As housing costs rise, more Americans are being forced to break a long-held home-budgeting guideline: the “30 percent rule,” which states that your home is “cost burdened” if you spend more than 30 percent of your income on housing. Newly released U.S. Census Bureau data shows that in 2024, elevated mortgage and insurance fees have pushed homeowners in several states outside this boundary.
While the average American homeowner with a mortgage was spending just about 30 percent of the median household income on housing costs in 2024, people in some states required more. New York and California topped the list of the least affordable places for homeowners to live, with residents spending an estimated 36 percent of income on housing costs. In Hawaii and Washington, D.C., homeowners were spending 35 percent. (Housing costs include mortgages, insurance, real estate taxes, utilities, fuels, mobile home costs and condominium fees.)

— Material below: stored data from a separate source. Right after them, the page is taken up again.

When the (100) surface of La4Sn2O (I4/mmm) (9.6 Å film) is calculated with HSE12s, the electronic DOS in a window of about ±0.2 eV centered on the Fermi energy is 0.981 states/eV per atom.

We ran mTASK on η-Ti3N2 (R-3m) and found that its electronic DOS in a window of about ±0.2 eV centered on the Fermi energy is 0.310 states/eV per atom.

We ran optB88-vdW on Ti5Ru4Rh(110) surface (P4/mmm) (8.6 Å thick) and found that its electronic DOS in a window of about ±0.2 eV centered on the Fermi energy is 0.708 states/eV per atom.

We ran N12 on a (101) film of LaPd4In2 (about 9 Å thick (on the ordered crystal's own axes), with Sn for the outermost In) and found that its electronic DOS in a window of about ±0.2 eV centered on the Fermi energy is 0.454 states/eV per atom.

When a film with its surfaces parallel to the (001) planes of FeF2 (iron(II) fluoride) (about 10 Å thick, with hydrogen in place of the outermost fluorine) is calculated with PBEsol, the electronic DOS in a window of about ±0.2 eV centered on the Fermi energy is 0.398 states/eV per atom, the spin polarization near the Fermi level is -75.93 % and the maximum site-projected spin moment is 3.550 μ_B.

When a film with its surfaces parallel to the (10-10) planes of La3CoAl3Si2 (≈12-Å-thick layer with the outermost La substituted by Sc, indices in the ordered crystal's lattice basis) is calculated with rMS-RPBEl, the electronic DOS in a window of about ±0.2 eV centered on the Fermi energy is 0.535 states/eV per atom.

We ran vdW-DF2 on TiRhPtZn (I-4m2) and found that its electronic DOS in a window of about ±0.2 eV centered on the Fermi energy is 0.371 states/eV per atom and its mean carrier speed at the Fermi energy is 5.448 10⁵ m/s.

We ran LDA on Ag2Zn3Ga2(100) surface (C2/m) (13.0 Å thick) (remark: doubtful) and found that its electronic DOS in a window of about ±0.2 eV centered on the Fermi energy is 0.346 states/eV per atom.

When MoCoNi2Si5(100) surface (I-4m2) (7.5 Å thick) is calculated with HISS, the electronic DOS in a window of about ±0.2 eV centered on the Fermi energy is 0.237 states/eV per atom.

When ordered LaTe0.75S0.25(11-20) surface (R-3m) (8.7 Å thick) is calculated with r2SCAN+rVV10, the electronic DOS in a window of about ±0.2 eV centered on the Fermi energy is 0.711 states/eV per atom.

We ran r²SCAN on TaNbMoP3(010) surface (Cm) (6.5 Å thick) and found that its electronic DOS in a window of about ±0.2 eV centered on the Fermi energy is 0.692 states/eV per atom.

We ran PBEsol on a film with its surfaces parallel to the (110) planes of Nb4W3Mo4 (≈9-Å-thick layer with the outermost W substituted by Cr, indices in the ordered crystal's lattice basis) and found that its electronic DOS in a window of about ±0.2 eV centered on the Fermi energy is 0.862 states/eV per atom.

When the (100) surface of BaNiGa3 (I4mm) (11.0 Å film) is calculated with r2SCAN+rVV10, the electronic DOS in a window of about ±0.2 eV centered on the Fermi energy is 0.655 states/eV per atom.

When a (11-20) film of GdB2 (about 8 Å thick, with Y for the outermost Gd) is calculated with HSE06, the electronic DOS in a window of about ±0.2 eV centered on the Fermi energy is 0.250 states/eV per atom, the spin polarization near the Fermi level is -25.42 % and the maximum site-projected spin moment is 7.115 μ_B.

When Ge2Te2S(100) surface (Cmc21) (7.7 Å thick) is calculated with BEEF-vdW, the electronic DOS in a window of about ±0.2 eV centered on the Fermi energy is 0.415 states/eV per atom.

When LaY2ScIn4 (R-3m) is calculated with r²SCAN, the electronic DOS in a window of about ±0.2 eV centered on the Fermi energy is 0.587 states/eV per atom.

When the (001) surface of Ag4Cu3 (C2/m) (22.6 Å film) is calculated with HISS, the electronic DOS in a window of about ±0.2 eV centered on the Fermi energy is 0.222 states/eV per atom.

We ran HSE06 on Cr8Rh(101) surface (I4/mmm) (10.8 Å thick) and found that its electronic DOS in a window of about ±0.2 eV centered on the Fermi energy is 0.604 states/eV per atom.

When Sc3IrGa5 (P-62m) is calculated with r²SCAN (remark: doubtful), the electronic DOS in a window of about ±0.2 eV centered on the Fermi energy is 0.316 states/eV per atom.

We ran PBEsol on LaPd5Ag2(100) surface (I4/mmm) (10.4 Å thick) (remark: doubtful) and found that its electronic DOS in a window of about ±0.2 eV centered on the Fermi energy is 0.367 states/eV per atom.

We ran MGGAC on PdZrAs2(100) surface (P4/nmm) (3.9 Å thick) (remark: doubtful) and found that its electronic DOS in a window of about ±0.2 eV centered on the Fermi energy is 0.327 states/eV per atom.

We ran LDA on a film with its surfaces parallel to the (100) planes of Ca3Mg2Al7 (≈14-Å-thick layer with the outermost Al substituted by Cd, indices in the ordered crystal's lattice basis) (remark: doubtful: a label or description may not fit the structure that was computed) and found that its electronic DOS in a window of about ±0.2 eV centered on the Fermi energy is 0.478 states/eV per atom.

We ran HSE12s on SrZn2AlSi (I4mm) and found that its electronic DOS in a window of about ±0.2 eV centered on the Fermi energy is 0.203 states/eV per atom.

We ran HSE06 on a film with its surfaces parallel to the (110) planes of La5AgZn4 (thickness t ≈ 8 Å) and found that its electronic DOS in a window of about ±0.2 eV centered on the Fermi energy is 0.640 states/eV per atom.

Nearly 60 percent of all homeowners were paying a mortgage in 2024, with the 30-year fixed-rate mortgage rate hovering between 6 and 7 percent. Median housing costs for these households increased about 4 percent year over year, from $1,960 to $2,035 a month, adding to the 3 percent increase from 2022-23.
Homeowners in Washington, D.C. ($3,181), California ($3,001), Hawaii ($2,937), New Jersey ($2,797) and Massachusetts ($2,755) had the highest median monthly costs. But some of the largest year-over-year costs for homeowners with mortgages were in Southeastern states, including Florida, the Carolinas, Georgia, Mississippi, Alabama and Tennessee.
Adding to the burden, median property insurance costs increased more than 5 percent nationwide between 2023 and 2024. For homes with four or more bedrooms, the increase was almost 10 percent.